Exercise details
Below is a listing. Write out exactly its lines between the one holding "ZnAl3 (C2/m), relaxed in PBEsol" and the one holding "ZnAl3 (C2/m), relaxed in HSE06", inclusive.
---- Dataset records
Relaxed structures: ZnAl3

In ZnAl3, every Zn atom was replaced by Cu, Ga or In. Each began in the structure of ZnAl3, and the atoms and the lattice relaxed within its symmetry.

ZnAl3 (C2/m), relaxed in r2SCAN (our DFT code):
{"group": "C2/m", "cell": {"a": 9.321, "b": 2.806, "c": 4.862, "beta": 100.06}, "sites": [["Al", "2d", 0, 0.5, 0.5], ["Al", "4i", 0.2484, 0.5, 0.2486], ["Zn", "2a", 0, 0, 0]]}

ZnAl3 (C2/m), relaxed in PBEsol (our DFT code):
{"group": "C2/m", "cell": {"a": 9.342, "b": 2.814, "c": 4.875, "beta": 100.3}, "sites": [["Al", "2d", 0, 0.5, 0.5], ["Al", "4i", 0.2478, 0.5, 0.2478], ["Zn", "2a", 0, 0, 0]]}

ZnAl3 (C2/m), relaxed in BEEF-vdW (VASP):
{"group": "C2/m", "cell": {"a": 9.447, "b": 2.833, "c": 4.92, "beta": 99.99}, "sites": [["Al", "2d", 0, 0.5, 0.5], ["Al", "4i", 0.2497, 0.5, 0.2497], ["Zn", "2a", 0, 0, 0]]}

ZnAl3 (C2/m), relaxed in BLYP (VASP):
{"group": "C2/m", "cell": {"a": 9.643, "b": 2.896, "c": 5.091, "beta": 101.79}, "sites": [["Al", "2d", 0, 0.5, 0.5], ["Al", "4i", 0.2493, 0.5, 0.2492], ["Zn", "2a", 0, 0, 0]]}

ZnAl3 (C2/m), relaxed in HSE06 (our DFT code):
{"group": "C2/m", "cell": {"a": 9.318, "b": 2.859, "c": 4.924, "beta": 100.04}, "sites": [["Al", "2d", 0, 0.5, 0.5], ["Al", "4i", 0.2491, 0.5, 0.2498], ["Zn", "2a", 0, 0, 0]]}

ZnAl3 (C2/m), relaxed in HSE12s+SOC (our DFT code):
{"group": "C2/m", "cell": {"a": 9.332, "b": 2.859, "c": 4.929, "beta": 100.01}, "sites": [["Al", "2d", 0, 0.5, 0.5], ["Al", "4i", 0.2496, 0.5, 0.2504], ["Zn", "2a", 0, 0, 0]]}

ZnAl3 (C2/m), relaxed in vdW-DF (SIESTA):
{"group": "C2/m", "cell": {"a": 9.574, "b": 2.871, "c": 5.008, "beta": 100.3}, "sites": [["Al", "2d", 0, 0.5, 0.5], ["Al", "4i", 0.2491, 0.5, 0.2487], ["Zn", "2a", 0, 0, 0]]}

CuAl3 (C2/m), relaxed in BEEF-vdW (VASP):
{"group": "C2/m", "cell": {"a": 9.078, "b": 2.827, "c": 4.814, "beta": 100.76}, "sites": [["Al", "2d", 0, 0.5, 0.5], ["Al", "4i", 0.2427, 0.5, 0.2427], ["Cu", "2a", 0, 0, 0]]}

CuAl3 (C2/m), relaxed in BLYP (VASP):
{"group": "C2/m", "cell": {"a": 9.015, "b": 2.892, "c": 5.003, "beta": 101.67}, "sites": [["Al", "2d", 0, 0.5, 0.5], ["Al", "4i", 0.241, 0.5, 0.2394], ["Cu", "2a", 0, 0, 0]]}

CuAl3 (C2/m), relaxed in HSE06 (our DFT code):
{"group": "C2/m", "cell": {"a": 9.039, "b": 2.881, "c": 4.706, "beta": 99.81}, "sites": [["Al", "2d", 0, 0.5, 0.5], ["Al", "4i", 0.2433, 0.5, 0.2428], ["Cu", "2a", 0, 0, 0]]}

CuAl3 (C2/m), relaxed in HSE12s+SOC (our DFT code):
{"group": "C2/m", "cell": {"a": 9.069, "b": 2.878, "c": 4.715, "beta": 99.84}, "sites": [["Al", "2d", 0, 0.5, 0.5], ["Al", "4i", 0.2438, 0.5, 0.2432], ["Cu", "2a", 0, 0, 0]]}

GaAl3 (C2/m), relaxed in r2SCAN (our DFT code) (doubtful: two programs disagree under PBEsol):
{"group": "C2/m", "cell": {"a": 9.447, "b": 2.896, "c": 4.815, "beta": 100.95}, "sites": [["Al", "2d", 0, 0.5, 0.5], ["Al", "4i", 0.2491, 0, 0.7491], ["Ga", "2a", 0, 0, 0]]}

GaAl3 (C2/m), relaxed in PBEsol (our DFT code) (doubtful: two programs disagree under PBEsol):
{"group": "C2/m", "cell": {"a": 9.488, "b": 2.911, "c": 4.841, "beta": 101.16}, "sites": [["Al", "2d", 0, 0.5, 0.5], ["Al", "4i", 0.2494, 0, 0.7494], ["Ga", "2a", 0, 0, 0]]}

GaAl3 (C2/m), relaxed in BEEF-vdW (VASP):
{"group": "C2/m", "cell": {"a": 9.58, "b": 2.927, "c": 4.879, "beta": 101.18}, "sites": [["Al", "2d", 0, 0.5, 0.5], ["Al", "4i", 0.2481, 0, 0.748], ["Ga", "2a", 0, 0, 0]]}

GaAl3 (C2/m), relaxed in BLYP (VASP):
{"group": "C2/m", "cell": {"a": 9.873, "b": 3.04, "c": 4.984, "beta": 100.96}, "sites": [["Al", "2d", 0, 0.5, 0.5], ["Al", "4i", 0.2464, 0, 0.7466], ["Ga", "2a", 0, 0, 0]]}

GaAl3 (C2/m), relaxed in HSE06 (our DFT code):
{"group": "C2/m", "cell": {"a": 9.639, "b": 2.836, "c": 4.941, "beta": 100.5}, "sites": [["Al", "2d", 0, 0.5, 0.5], ["Al", "4i", 0.248, 0, 0.7479], ["Ga", "2a", 0, 0, 0]]}

GaAl3 (C2/m), relaxed in HSE12s+SOC (our DFT code):
{"group": "C2/m", "cell": {"a": 9.63, "b": 2.833, "c": 4.937, "beta": 100.47}, "sites": [["Al", "2d", 0, 0.5, 0.5], ["Al", "4i", 0.2479, 0, 0.7478], ["Ga", "2a", 0, 0, 0]]}

GaAl3 (C2/m), relaxed in vdW-DF (SIESTA):
{"group": "C2/m", "cell": {"a": 9.831, "b": 2.992, "c": 4.989, "beta": 100.65}, "sites": [["Al", "2d", 0, 0.5, 0.5], ["Al", "4i", 0.2464, 0, 0.7466], ["Ga", "2a", 0, 0, 0]]}

InAl3 (C2/m), unstable to distortion according to a learned potential, relaxed in r2SCAN (our DFT code):
{"group": "C2/m", "cell": {"a": 9.779, "b": 3.046, "c": 5.071, "beta": 101.61}, "sites": [["Al", "2d", 0, 0.5, 0.5], ["Al", "4i", 0.2424, 0, 0.7334], ["In", "2a", 0, 0, 0]]}

InAl3 (C2/m), unstable to distortion according to a learned potential, relaxed in PBEsol (our DFT code):
{"group": "C2/m", "cell": {"a": 9.807, "b": 3.061, "c": 5.079, "beta": 101.89}, "sites": [["Al", "2d", 0, 0.5, 0.5], ["Al", "4i", 0.2426, 0, 0.7346], ["In", "2a", 0, 0, 0]]}

InAl3 (C2/m), unstable to distortion according to a learned potential, relaxed in BEEF-vdW (VASP):
{"group": "C2/m", "cell": {"a": 9.898, "b": 3.109, "c": 5.139, "beta": 102.68}, "sites": [["Al", "2d", 0, 0.5, 0.5], ["Al", "4i", 0.2407, 0, 0.7311], ["In", "2a", 0, 0, 0]]}

InAl3 (C2/m), unstable to distortion according to a learned potential, relaxed in HSE06 (our DFT code):
{"group": "C2/m", "cell": {"a": 9.826, "b": 2.958, "c": 5.297, "beta": 99.59}, "sites": [["Al", "2d", 0, 0.5, 0.5], ["Al", "4i", 0.2424, 0, 0.7286], ["In", "2a", 0, 0, 0]]}

InAl3 (C2/m), unstable to distortion according to a learned potential, relaxed in HSE12s+SOC (our DFT code):
{"group": "C2/m", "cell": {"a": 9.805, "b": 2.957, "c": 5.294, "beta": 99.56}, "sites": [["Al", "2d", 0, 0.5, 0.5], ["Al", "4i", 0.2425, 0, 0.7288], ["In", "2a", 0, 0, 0]]}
--------
Reply to the task
ZnAl3 (C2/m), relaxed in PBEsol (our DFT code):
{"group": "C2/m", "cell": {"a": 9.342, "b": 2.814, "c": 4.875, "beta": 100.3}, "sites": [["Al", "2d", 0, 0.5, 0.5], ["Al", "4i", 0.2478, 0.5, 0.2478], ["Zn", "2a", 0, 0, 0]]}

ZnAl3 (C2/m), relaxed in BEEF-vdW (VASP):
{"group": "C2/m", "cell": {"a": 9.447, "b": 2.833, "c": 4.92, "beta": 99.99}, "sites": [["Al", "2d", 0, 0.5, 0.5], ["Al", "4i", 0.2497, 0.5, 0.2497], ["Zn", "2a", 0, 0, 0]]}

ZnAl3 (C2/m), relaxed in BLYP (VASP):
{"group": "C2/m", "cell": {"a": 9.643, "b": 2.896, "c": 5.091, "beta": 101.79}, "sites": [["Al", "2d", 0, 0.5, 0.5], ["Al", "4i", 0.2493, 0.5, 0.2492], ["Zn", "2a", 0, 0, 0]]}

ZnAl3 (C2/m), relaxed in HSE06 (our DFT code):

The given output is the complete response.